Problem statement - According to the Cotton Bowl article, which team did Justin Brown play for during the previous three seasons? Please give only the team's name.

Reading passage -
ARLINGTON, Texas – R.J. Washington was an innocent soul at the OU-Florida Big Bowl four years ago. Then a redshirting freshman, Washington had no clue the impact of conference status upon his sport.
“I didn't really realize coming out of high school, the stigma that the SEC and the Big 12, the beef they had,” Washington said. “Then we lost, and everybody started chanting ‘SEC.'”
Now the Sooners face their first SEC foe since that Florida game, Texas A&M in the Cotton Bowl on Friday night, and make no mistake. This is a game for conference pride and conference honor.
The SEC has won six straight national championships and bathes in a superiority complex.
“I think whatever conference you play in, there's always pride, especially when it comes to bowl season,” said OU split end Justin Brown, who played for Penn State the previous three seasons. “You find yourself watching games, cheering for your conference, no matter what team it is. You want your team to be the best conference. This is one of the times time when you can prove it, the bowl season.”
Plus the plot twist of A&M's exodus from the Big 12 to the Southeastern Conference. The Aggies proudly proclaim how much bigger and better is the SEC.
“Definitely conference pride” at stake, said OU halfback Brennan Clay. “Especially with them (the Aggies) leaving. It's going to be a test. They're now in the SEC. We know that. We've got to represent the Big 12 well.”
Some discount the import of conference debate.

Information given -
Relaxed structures: W2TaMoP4

In W2TaMoP4, every W atom was replaced by V or Nb. Each began in the structure of W2TaMoP4, and the atoms and the lattice relaxed within its symmetry.

W2TaMoP4 (P-6m2), relaxed in PBE (VASP):
{"group": "P-6m2", "cell": {"a": 3.257, "c": 25.975}, "sites": [["Mo", "2g", 0, 0, 0.3767], ["P", "2h", "1/3", "2/3", 0.0617], ["P", "2h", "1/3", "2/3", 0.192], ["P", "2h", "1/3", "2/3", 0.3152], ["P", "2h", "1/3", "2/3", 0.4384], ["Ta", "2g", 0, 0, 0.1268], ["W", "1a", 0, 0, 0], ["W", "1b", 0, 0, 0.5], ["W", "2g", 0, 0, 0.2538]]}

Nb2TaMoP4 (P-6m2), held on the lattice of W2TaMoP4, relaxed in PBE (VASP):
{"group": "P-6m2", "cell": {"a": 3.257, "c": 25.974}, "sites": [["Mo", "2g", 0, 0, 0.3769], ["Nb", "1a", 0, 0, 0], ["Nb", "1b", 0, 0, 0.5], ["Nb", "2g", 0, 0, 0.2538], ["P", "2h", "1/3", "2/3", 0.0634], ["P", "2h", "1/3", "2/3", 0.1907], ["P", "2h", "1/3", "2/3", 0.3171], ["P", "2h", "1/3", "2/3", 0.4367], ["Ta", "2g", 0, 0, 0.1269]]}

Expected output - Penn State